Address Translation is a mechanism to turn an address issued by a program into a real memory address to be used. There is no principal need for programs or processes to use different address spaces.
Virtual addressing is about allowing addressing more memory than there is, by providing a way to detect access to addresses that are currently not in main memory and have them brought in (one way or another)
Memory protection is about stopping one process from accessing memory assigned to another. This can and has been done long before usage of virtual addresses. For example the /360 family provides a 4-bit field for each memory page meant to hold a storage key. Similarly, a dedicated CPU register holds the key of the process running. Whenever it accesses memory with a different key, a protection fail is inserted.
Separate memory spaces are about giving every process the same (virtual) addresses, so it seems as if it's the only process on a machine - simplifying relocation issues a swell.
Equally important to this question, hardware support for virtual memory is the least important part here: it's all about an OS using this feature. An OS can still provide multi-processing without virtual memory, despite the hardware being present - like Classic MacOS on a 68040 LC475.
For the Questions:
Were there any computers that did not support virtual memory?
Yes, essentially every computer did in the early days.
There were already a number of computers working when the concept of virtual addressing was first described in 1956 by F. Güntsch at TU Berlin, Germany. It wasn't until 1959 when the Manchester MUSE project showed off a first prototype of virtual addressing. Still, it only reached mainstream usage in the late 60s with the IBM 360/67.
It's important to understand that, at that time, virtual addressing wasn't about separating processes, but to allow a process to grow beyond existing memory.
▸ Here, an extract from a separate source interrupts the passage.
"0.16 eV (20%)"}, "loss_by_H₂O": {"equation": "C₆H₆N* + H₂O → aniline + OH*", "doubts": ["Some of these results are doubtful; see the notes after them."], "top_eV": {"r²SCAN+rVV10": -0.9, "rev-vdW-DF2": -0.77, "optB88-vdW": -0.76, "spread": "0.14 eV (16%)"}, "note": "In r²SCAN+rVV10 its top is crossed far faster than this, and the rate is set by the escape of what leaves.", "reaction_energy_with_the_by_product_adsorbed_eV": {"r²SCAN+rVV10": -1.0, "rev-vdW-DF2": -0.86, "optB88-vdW": -0.87, "spread": "0.14 eV (14%)"}, "reaction_energy_with_the_by_product_in_the_gas_eV": {"r²SCAN+rVV10": 2.12, "rev-vdW-DF2": 1.84, "optB88-vdW": 1.59, "spread": "0.53 eV (25%)"}, "vibrations": "calculated", "log10_rate_per_molecule_per_second": {"r²SCAN+rVV10": [-17.9, -12.4, -9.1], "rev-vdW-DF2": [-14.1, -9.7, -6.7], "optB88-vdW": [-11.2, -7.4, -4.8], "spread": [6.7, 5.0, 4.3]}, "notes_on_the_results": {"doubts": ["The layer is crowded, in that its weakest molecule gains 0.5 eV less than a lone one in r²SCAN+rVV10. Any one molecule's loss can relieve that, so a fast loss may only thin the layer."]}}}, "Si₃N₄": {"no_layer": "No layer was built, since by r²SCAN+rVV10 the whole molecule leaves within a second even at 100 °C, and no reaction that was found would leave a lasting product within an hour at 1 kPa and up to 400 °C."}}, "precursor_on_a_full_layer": {"Ru(0001)": {"cell": "1.57 nm², with 139 atoms in the slab and its layer, 2×2 k-points and a cutoff of 510 eV", "whole_molecule": {"held_by": "no bond or hydrogen bond, going by distances", "shortest_distances_Å": {"its H to the face's Ru": 2.68}, "height_of_its_Ti_above_the_undisturbed_layer's_highest_heavy_atom_Å": 3.2, "bader_charge_of_the_bound_molecule_e": -0.02, "binding_energy_eV": {"r²SCAN+rVV10": -0.98, "rev-vdW-DF2": -0.81, "optB88-vdW": -1.1, "spread": "0.29 eV (30%)"}, "vibrations": "estimated", "desorption": {"log10_prefactor_per_second_at_250_C": 18.8, "log10_rate_constant_per_second": {"r²SCAN+rVV10": [8.4, 10.4, 11.8], "rev-vdW-DF2": [10.5, 12.1, "at once"], "optB88-vdW": [7.1, 9.3, 10.8], "spread": [3.4, 2.8, null]}}}, "fastest_reaction_by_r²SCAN+rVV10_at_250_C": {"equation": "Ti(NMe₂)₄ → C₈H₂₃N₄Ti* + H*, by C–H scission", "doubts": ["Some of these results are doubtful; see the notes after them."], "sort": "scission of one of its C–H bonds", "lengths_at_its_top_Å": {"C–H, parting": 1.59}, "barrier_eV": {"r²SCAN+rVV10": 0.66, "rev-vdW-DF2": 0.72, "optB88-vdW": 0.83, "spread": "0.17 eV (26%)"}, "top_eV": {"r²SCAN+rVV10": -0.33, "rev-vdW-DF2": -0.1, "optB88-vdW": -0.27, "spread": "0.23 eV (70%)"}, "reaction_energy_eV": {"r²SCAN+rVV10": -1.16, "rev-vdW-DF2": -0.81, "optB88-vdW": -0.96, "spread": "0.35 eV (30%)"}, "vibrations": "from the clean face and estimated", "log10_prefactor_per_second_at_250_C": 8.1, "notes_on_the_results": {"doubts": ["By r²SCAN+rVV10 at 250 °C its H could return within a second, so its rate holds only if that H is carried off."]}}, "log10_rate_of_the_fastest_reaction_per_site_per_second": {"r²SCAN+rVV10": [-1.5, -2.5, -3.2], "rev-vdW-DF2": [-2.9, -3.6, -4.1], "optB88-vdW": [-0.2, -1.5, -2.3], "spread": [2.7, 2.1, 1.8]}, "other_reactions": [{"equation": "Ti(NMe₂)₄ → Ti(NMe₂)₃* + NMe₂*", "doubts": ["Some of these results are doubtful; see the notes after them."], "r²SCAN+rVV10": {"top_eV": 0.34, "reaction_energy_eV": -0.66}, "notes_on_the_results": {"doubts": ["Its top is a constrained structure, and no saddle.", "At 250 °C its product mostly falls back.", "Its top is a structure with its reacting bonds held near the proposed lengths, since DFT's own scan from there met no smooth crest (a tenth of such scans rose by over 0.2 eV and then fell)."]}}, {"equation": "[C₆H₅N]H* + Ti(NMe₂)₄ → [C₆H₅N]Ti(NMe₂)₃* + HNMe₂, where the inhibitor's group is in square brackets", "r²SCAN+rVV10": {"top_eV": -0.31, "reaction_energy_with_the_by_product_in_the_gas_eV": -0.79}}]}}, "precursor_on_a_layer_with_one_molecule_missing": {"Ru(0001)": {"cell": "1.57 nm², with 126 atoms in the slab and its layer, 2×2 k-points and a cutoff of 510 eV", "not_searched": ["No further reaction was searched, since in the learned potential the precursor reacts freely with the face itself."], "whole_molecule": {"held_by": "bonding of its Ti to the face's Ru and bonding of its N to the face's Ru", "shortest_distances_Å": {"its N to the face's Ru": 2.18, "its Ti to the face's Ru": 2.76}, "height_of_its_Ti_above_the_undisturbed_layer's_highest_heavy_atom_Å": 0.3, "bader_charge_of_the_bound_molecule_e": -0.08, "binding_energy_eV": {"r²SCAN+rVV10": -2.81, "rev-vdW-DF2": -2.1, "optB88-vdW": -2.14, "spread": "0.71 eV (25%)"}, "vibrations": "estimated", "desorption": {"log10_prefactor_per_second_at_250_C": 23.8, "log10_rate_constant_per_second": {"r²SCAN+rVV10": [-10.6, -4.0, 0.4], "rev-vdW-DF2": [-2.2, 2.8, 6.2], "optB88-vdW": [-2.6, 2.5, 5.9], "spread": [8.4, 6.8, 5.8]}}}, "fastest_reaction_by_r²SCAN+rVV10_at_250_C": {"equation": "Ti(NMe₂)₄ → C₈H₂₃N₄Ti* + H*, by C–H scission", "sort": "scission of one of its C–H bonds", "lengths_at_its_top_Å": {"C–H, parting": 1.48}, "barrier_eV": {"r²SCAN+rVV10": 0.45, "rev-vdW-DF2": 0.43, "optB88-vdW": 0.52, "spread": "0.09 eV (20%)"}, "top_eV": {"r²SCAN+rVV10": -2.36, "rev-vdW-DF2": -1.67, "optB88-vdW": -1.62, "spread": "0.74 eV (31%)"}, "reaction_energy_eV": {"r²SCAN+rVV10": -3.4, "rev-vdW-DF2": -2.65, "optB88-vdW": -2.56, "spread": "0.84 eV (25%)"}, "vibrations": "from the clean face and estimated", "log10_prefactor_per_second_at_250_C": 13.1},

We all know that there is never enough memory in a computer, but that was even more scarce back in the days when mainframes with 128 KiB were considered large.
And while virtual addressing as a tool to support multiprocessing became useful in universities during the 1970s, most commercial use stayed with real mode environments to avoid the speed penalty of address translation.
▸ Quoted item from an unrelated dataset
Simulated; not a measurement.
{"material": "P-3m1 Co₂AlSi₂(01-11) on F-43m LiAlSi(100)", "family": "metals on semiconductors and insulators", "design": {"substrate": "LiAlSi", "film": "Co2AlSi2", "fit": 1}, "method": "One abrupt interface between two stoichiometric slabs in vacuum, at 0 K, with the film strained to the substrate. Indices are on the axes of each space group's standard setting. Each crystal was relaxed beforehand in r²SCAN+rVV10 in VASP. The learned potential PET-MAD ranked its faces and endings, and with D3 chose the arrangement, and but for magnetic metals and some other magnets set the film's thinning and inner displacements and each slab's far face, which DFT holds as they are. r²SCAN+rVV10 in our DFT code (PAW, 480 eV, dipole correction) relaxed up to 6 Å on each side of the interface, and the same atoms of each slab alone, for up to three pairs of endings. The values are those of the pair with the highest work of separation less the cost of its two cuts, which is the potential's less what the bare slabs gain in DFT. Band edges are those of the unstrained bulk crystals in HSE06, plus any spin–orbit shift from r²SCAN in VASP, lined up by the atoms' potentials in each slab's middle, and followed to the interface along any field there.", "check_against_measurements": {"summary": "The barriers were compared with published measurements on 249 pairs, whatever face was measured and with a pair's two barriers related by its measured gap, and were 0.45 eV off for electrons and 0.53 for holes (root mean square), with the largest misses on wide gaps. Their differences between two substrates under one metal beat predicting none, though for electrons only narrowly without the gaps of over 5 eV, but those between two metals on one substrate didn't: they were 0.44 eV off against 0.38, though 70% of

The same was true when minis became a thing in the 1960s/70s - and it repeated of course with micros. Here, much as before, virtual addressing became available quite early on in the 1970s, but it wasn't until the mid-1980s that it caught on with workstations and mid 90s with mass market PC - not at least as its usage is way more of an OS issue than hardware related.
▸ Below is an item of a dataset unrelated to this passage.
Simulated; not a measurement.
{"material": "Pnnm Pd₂B(010) on Immm CsO(011)", "family": "metals on semiconductors and insulators", "design": {"substrate": "CsO", "film": "Pd2B", "fit": 1}, "method": "One abrupt interface between two stoichiometric slabs in vacuum, at 0 K, with the film strained to the substrate. Indices are on the axes of each space group's standard setting. Each crystal was relaxed beforehand in r²SCAN+rVV10 in VASP. The learned potential PET-MAD ranked its faces and endings, and with D3 chose the arrangement, and but for magnetic metals and some other magnets set the film's thinning and inner displacements and each slab's far face, which DFT holds as they are. r²SCAN+rVV10 in our DFT code (PAW, 480 eV, dipole correction) relaxed up to 6 Å on each side of the interface, and the same atoms of each slab alone, for up to three pairs of endings. The values are those of the pair with the highest work of separation less the cost of its two cuts, which is the potential's less what the bare slabs gain in DFT. Band edges are those of the unstrained bulk crystals in HSE06, plus any spin–orbit shift from r²SCAN in VASP, lined up by the atoms' potentials in each slab's middle, and followed to the interface along any field there.", "check_against_measurements": {"summary": "The barriers were compared with published measurements on 249 pairs, whatever face was measured and with a pair's two barriers related by its measured gap, and were 0.45 eV off for electrons and 0.53 for holes (root mean square), with the largest misses on wide gaps. Their differences between two substrates under one metal beat predicting none, though for electrons only narrowly without the gaps of over 5 eV, but those between two metals on one substrate didn't: they were 0.44 eV off against 0.38, though 70% of those measured at 0.2 eV or more had the right sign. The works were compared with those of 62 pairs, mostly from liquid drops on ceramics or glass and then raised by 28% (the median by which the solid metals' calculated surface energies exceed their liquids' measured surface tensions), and were 0.76 J/m² too high on average, most of all on nitrides, SiC and diamond, and their differences were worse than predicting none (1.04 against 0.54 J/m²). The dipole is unchecked. Where two metals' barriers were calculated to differ by 0.65 eV or more, the measured difference was typically a third of that, so a ranking of metals is the calculation's, and may not hold in real contacts. The 25 electron barriers that were calculated at 0.6 eV or less, with 1.5 eV or more for holes, were 0.5 eV too low on average. About a fifth of the library was added after this comparison: most of its magnets, ordered alloys and semimetals, every crystal of over 24 atoms, and those with Pr, Nd or a noble gas. Eleven electron barriers with those metals, seven of them Cr's, were then 0.77 eV off, or 0.43 without Cr on BN, which was 2.2 eV too low. Three more were stopped unfinished.", "properties": {"electron barrier": {"bar": "missed, with an error in a change of substrate of 0.63 eV, against a bar of 0.40 and 1.31 for predicting no change", "least_change_taken_as_resolved": "0.65 eV"}, "hole barrier": {"bar": "missed, with an error in a change of substrate of 0.80 eV, against a bar of 0.40 and 1.71 for predicting no change", "least_change_taken_as_resolved": "0.8 eV"}}, "failed": {"a barrier's change between two metals on one substrate": "an error of 0.44 eV, against a bar of 0.40 and 0.38 for predicting no change", "work of separation": "an error in a change of 1.04 J/m², against a bar of 0.45 and 0.54 for predicting no change"}}, "known_limit": "Against measurements of liquid metals on crystals with a gap, this method's works of separation did worse than predicting no change. They are those of ideal, clean faces, and can be many times the measured ones, above all on diamond, SiC and nitrides. Our DFT code often warns that a k-mesh, which is shifted off Γ, lacks the crystal's symmetry. For 107 bulk crystals with that warning, the HSE06 gaps were within 0.1 eV of VASP's. Its effect on the slabs is untested.", "warnings": ["Nothing tests how far the two crystals would react in time, or whether this interface could be grown. Other faces, endings or oxygen contents can give very different values."], "substrate": {"formula": "CsO", "space_group": "Immm", "lattice_lengths_A": [4.281, 6.384, 7.485], "face": "(011)", "cells_in_the_ending": 1, "outer_planes_before_relaxing": "Cs, O at 0.6 Å, O at 1.8 Å, Cs at 2.4 Å", "on_the_relaxed_bare_face": "each element's outermost atom lies at a depth of 0.0 Å for Cs and 0.7 Å for O", "hse06_gap_eV": 3.23, "r2scan_rvv10_gap_without_spin_orbit_coupling_eV": 2.08, "spin_orbit_coupling_included": true, "bare_ionisation_energy_eV": 2.47, "bare_electron_affinity_eV": -0.76}, "film": {"formula": "Pd2B", "space_group": "Pnnm", "lattice_lengths_A": [4.702, 5.133, 3.137], "face": "(010)", "cells_in_the_ending": 1, "outer_planes_before_relaxing": "Pd, B at 0.8 Å, Pd at 1.6 Å, Pd at 2.6 Å", "on_the_relaxed_bare_face": "each element's outermost atom lies at a depth of 0.0 Å for Pd and 0.5 Å for B", "note": "The lattice lengths are the unstrained crystal's, and the bare levels the strained film's.", "bare_work_function_eV": 4.7}, "fit": "4 cells of Pd₂B(010) on 3 of CsO(011), with [10-2] along [31-1], in 63.2 Å² and 108 atoms; the film is strained by +4.6% and +2.4% in the plane and −5.2% along its normal", "values": {"electron_barrier_eV": 2.33, "hole_barrier_eV": 0.9, "work_of_separation_J_per_m2": 0.68, "shortest_distance_across_A": 2.37, "interface_dipole_eV": 3.13}, "standard_errors": {}, "definitions": {"electron_barrier_eV": "The substrate's conduction edge less the Fermi level.", "hole_barrier_eV": "The Fermi level less the substrate's valence edge.", "work_of_separation_J_per_m2": "The energy to part the interface into two relaxed slabs, with the film still strained.", "shortest_distance_across_A": "The shortest distance between an atom of the substrate and one of the film.", "interface_dipole_eV": "How far joining raises the film's levels against the substrate's, from where a common vacuum level puts them."}, "search": ["the learned potential PET-MAD, with D3's dispersion, relaxed 32 placings, and has a work of separation of 0.73 J/m² for this one", "CsO ends, before relaxing and in one cell of its face, in Cs, O at 0.6 Å, O at 1.8 Å, Cs at 2.4 Å", "Pd₂B ends, before relaxing and in one cell of its face, in Pd, B at 0.8 Å, Pd at 1.6 Å, Pd at 2.6 Å"], "other_endings": [], "bonding": "shortest distance across 2.37 Å (Pd–O, the film's atom first); contacts within 1.17 times their covalent radii and 0.7 Å of both atoms' shortest: Pd–O 3.2 per nm² at 2.37–2.40 Å, Pd–Cs 9.5 per nm² at 3.14–3.81 Å, B–Cs 6.3 per nm² at 3.28–3.81 Å", "structure": {"cell_A": [[-6.421, -4.919, 0.0], [6.421, -4.919, 0.0], [0.0, 0.0, 43.2]], "symbols": "Cs O O Cs Cs O O Cs Cs O O Cs Cs O O Cs Cs O O Cs Cs O O Cs Cs O O Cs Cs O O Cs Cs O O Cs Cs O O Cs Cs O O Cs Cs O O Cs Pd B Pd Pd B Pd Pd B Pd Pd B Pd Pd B Pd Pd B Pd Pd B Pd Pd B Pd Pd B Pd Pd B Pd Pd B Pd Pd B Pd Pd B Pd Pd B Pd Pd B Pd Pd B Pd Pd B Pd Pd B Pd Pd B Pd Pd B Pd", "substrate_atoms": 48, "positions_from_the_learned_potential_A": [[-2.16, -3.34, 6.54], [4.26, -5.18, 7.26], [-0.02, -4.17, 8.38], [-0.01, -1.16, 9.02], [-0.0, -4.02, 11.49], [0.0, -1.01, 12.12], [-0.0, -0.03, 13.27], [-2.14, -1.94, 13.9], [-2.14, -4.8, 16.34], [-2.14, -1.78, 16.98], [4.28, -5.73, 18.12], [0.0, -2.71, 18.76], [4.28, -5.59, 21.35], [-0.05, -2.52, 22.07], [-0.02, -1.48, 23.14], [-2.13, -3.74, 23.7], [2.12, -3.34, 6.54], [-4.3, -5.18, 7.26], [4.26, -4.17, 8.38], [-2.15, -6.08, 9.02], [4.28, -4.02, 11.49], [-2.14, -5.93, 12.12], [-2.14, -4.95, 13.27], [2.14, -1.94, 13.9], [2.14, -4.8, 16.34], [2.14, -1.78, 16.98], [-4.28, -5.73, 18.12], [-2.14, -7.63, 18.76], [-4.36, -5.53, 21.26], [-2.13, -7.43, 21.61], [-2.12, -6.44, 22.71], [2.23, -3.38, 23.61], [-0.02, -8.26, 6.54], [-0.02, -5.18, 7.26], [-4.3, -4.17, 8.38], [2.13, -6.08, 9.02], [-4.28, -4.02, 11.49], [2.14, -5.93, 12.12], [2.14, -4.95, 13.27], [0.0, -6.86, 13.9], [0.0, -9.72, 16.34], [0.0, -6.7, 16.98], [0.0, -5.73, 18.12], [2.14, -7.63, 18.76], [0.1, -5.53, 21.26], [2.2, -7.44, 22.08], [2.17, -6.4, 23.14], [-0.06, -8.34, 23.61], [-3.83, -4.13, 36.66], [0.99, -5.32, 36.1], [2.59, -6.54, 35.44], [0.99, -8.98, 34.35], [2.59, -7.75, 33.69], [0.99, -6.57, 32.95], [-3.83, -4.1, 31.98], [0.99, -5.29, 31.25], [2.61, -6.5, 30.55], [1.01, -8.92, 29.56], [2.61, -7.71, 28.82], [1.04, -6.5, 28.17], [-3.89, -3.86, 27.01], [1.01, -5.26, 26.42], [2.53, -6.3, 25.48], [-0.62, -9.05, 36.66], [-2.22, -5.32, 36.1], [-0.62, -6.54, 35.44], [4.2, -4.06, 34.35], [-0.62, -7.75, 33.69], [-2.22, -6.57, 32.95], [-0.62, -9.02, 31.98], [-2.22, -5.29, 31.25], [-0.6, -6.51, 30.59], [4.2, -4.06, 29.55], [-0.59, -7.75, 28.83], [-2.21, -6.51, 28.32], [-0.67, -9.03, 27.13], [-2.22, -5.11, 26.71], [-0.69, -6.38, 26.06], [-0.62, -4.13, 36.66], [4.2, -5.32, 36.1], [-0.62, -1.62, 35.44], [-2.22, -4.06, 34.35], [-0.62, -2.83, 33.69], [4.2, -6.57, 32.95], [-0.62, -4.1, 31.98], [4.2, -5.29, 31.25], [-0.63, -1.58, 30.56], [-2.23, -3.99, 29.54], [-0.63, -2.81, 28.83], [4.21, -6.56, 28.0], [-0.53, -3.88, 27.02], [4.21, -5.35, 26.25], [-0.51, -1.38, 25.51], [2.59, -4.13, 36.66], [-5.43, -5.32, 36.1], [-3.83, -6.54, 35.44], [0.99, -4.06, 34.35], [2.59, -2.83, 33.69], [0.99, -1.65, 32.95], [2.59, -4.1, 31.98], [-5.43, -5.29, 31.25], [-3.84, -6.51, 30.58], [0.98, -4.01, 29.56], [2.57, -2.83, 28.82], [0.93, -1.58, 28.19], [2.64, -4.13, 27.12], [-5.45, -5.23, 26.46], [-3.76, -6.38, 26.1]], "relaxed_positions_A": [[-2.16, -3.34, 6.54], [4.26, -5.18, 7.26], [-0.02, -4.17, 8.38], [-0.01, -1.16, 9.02], [0.0, -4.02, 11.49], [0.0, -1.01, 12.12], [0.0, -0.03, 13.27], [-2.14, -1.94, 13.9], [-2.14, -4.8, 16.34], [-2.14, -1.78, 16.98], [4.28, -5.73, 18.12], [0.0, -2.71, 18.76], [4.27, -5.61, 21.33], [-0.06, -2.53, 22.09], [-0.05, -1.51, 23.16], [-2.15, -3.76, 23.65], [2.12, -3.34, 6.54], [-4.3, -5.18, 7.26], [4.26, -4.17, 8.38], [-2.15, -6.08, 9.02], [4.28, -4.02, 11.49], [-2.14, -5.93, 12.12], [-2.14, -4.95, 13.27], [2.14, -1.94, 13.9], [2.14, -4.8, 16.34], [2.14, -1.78, 16.98], [-4.28, -5.73, 18.12], [-2.14, -7.63, 18.76], [-4.39, -5.53, 21.24], [-2.15, -7.44, 21.6], [-2.15, -6.43, 22.67], [2.23, -3.41, 23.59], [-0.02, -8.26, 6.54], [-0.02, -5.18, 7.26], [-4.3, -4.17, 8.38], [2.13, -6.08, 9.02], [-4.28, -4.02, 11.49], [2.14, -5.93, 12.12], [2.14, -4.95, 13.27], [0.0, -6.86, 13.9], [0.0, -9.72, 16.34], [0.0, -6.7, 16.98], [0.0, -5.73, 18.12], [2.14, -7.63, 18.76], [0.1, -5.53, 21.24], [2.18, -7.46, 22.09], [2.16, -6.42, 23.16], [-0.1, -8.34, 23.59], [-3.82, -4.11, 36.67], [1.0, -5.3, 36.12], [2.6, -6.52, 35.45], [1.0, -8.96, 34.36], [2.6, -7.73, 33.71], [1.0, -6.55, 32.96], [-3.82, -4.08, 31.99], [1.0, -5.27, 31.26], [2.62, -6.48, 30.54], [1.02, -8.92, 29.56], [2.62, -7.71, 28.82], [1.05, -6.52, 28.13], [-3.87, -3.94, 27.04], [1.01, -5.25, 26.4], [2.54, -6.31, 25.49], [-0.61, -9.03, 36.67], [-2.21, -5.3, 36.12], [-0.61, -6.52, 35.45], [4.21, -4.04, 34.36], [-0.61, -7.73, 33.71], [-2.21, -6.55, 32.96], [-0.61, -8.99, 31.99], [-2.21, -5.27, 31.26], [-0.59, -6.49, 30.58], [4.21, -4.04, 29.57], [-0.58, -7.74, 28.83], [-2.21, -6.51, 28.3], [-0.65, -9.05, 27.14], [-2.21, -5.18, 26.62], [-0.67, -6.44, 26.04], [-0.61, -4.11, 36.67], [4.21, -5.3, 36.12], [-0.61, -1.6, 35.45], [-2.21, -4.04, 34.36], [-0.61, -2.81, 33.71], [4.21, -6.55, 32.96], [-0.61, -4.08, 31.99], [4.21, -5.27, 31.26], [-0.63, -1.56, 30.54], [-2.21, -3.99, 29.54], [-0.63, -2.79, 28.83], [4.21, -6.6, 27.93], [-0.55, -3.95, 27.05], [4.21, -5.31, 26.23], [-0.53, -1.39, 25.5], [2.6, -4.11, 36.67], [-5.42, -5.3, 36.12], [-3.82, -6.52, 35.45], [1.0, -4.04, 34.36], [2.6, -2.81, 33.71], [1.0, -1.63, 32.96], [2.6, -4.08, 31.99], [-5.42, -5.27, 31.26], [-3.84, -6.49, 30.58], [0.98, -4.01, 29.56], [2.58, -2.82, 28.82], [0.94, -1.6, 28.15], [2.65, -4.14, 27.15], [-5.43, -5.24, 26.42], [-3.76, -6.44, 26.06]], "largest_force_eV_per_A": 0.01}, "run_times": ["structure search with the learned potential PET-MAD and D3 (108 atoms): 196 s on 16 vCPUs (AMD EPYC).", "r²SCAN+rVV10 potentials and edges of a bulk crystal in our DFT code (4 atoms): 12 s on 16 vCPUs (AMD EPYC).", "HSE06 band edges of a bulk crystal in our DFT code (4 atoms): 8 s on 16 vCPUs (AMD EPYC).", "r²SCAN+rVV10 relaxation of a slab in our DFT code, 3 runs (48 to 108 atoms): 80 to 673 s each on 16 vCPUs (Intel Xeon).", "r²SCAN+rVV10 single point of a slab in our DFT code, 3 runs (48 to 108 atoms): 45 to 311 s each on 16 vCPUs (AMD EPYC, Intel Xeon)."]}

if yes, were these computers able to run multiple processes at the same time?
Of course= multi-programming and multi-processing do not rely on having virtual addressing. It only needs well-behaved processes, staying away from accessing any resources (memory, I/O, Disk, etc.) not assigned to them. Something to be expected anyway from any program, isn't it?
There have been many examples for operating systems supporting concurrent execution without virtual addressing on all classes. By just focusing on micros, a short list may look like this:
- MP/M for 8080 compatible CPUs (1979)
- OS/9 for 6809 (1979)
- MP/M-86 (later Concurrent CP/M and Concurrent DOS) for x86 (1981)
- QNX for x86 (1982)
- [OS-9/68k] port of OS/9 to 68,000 (1983). Later ported to many other architectures
- (Classic) Mac-OS for 68,000 (1984)
- Sinclair QDOS for 68,000 (1984)
- GEM for x86 and 68,000 (1985)
- Amiga OS for 68,000 (1985)
- Windows for x86 (1987)
Please note that there are many ways to run different processes, and all of the above changed over time in what types were supported, or what restrictions applied. Also, some added virtual addressing (and memory protection) in later versions.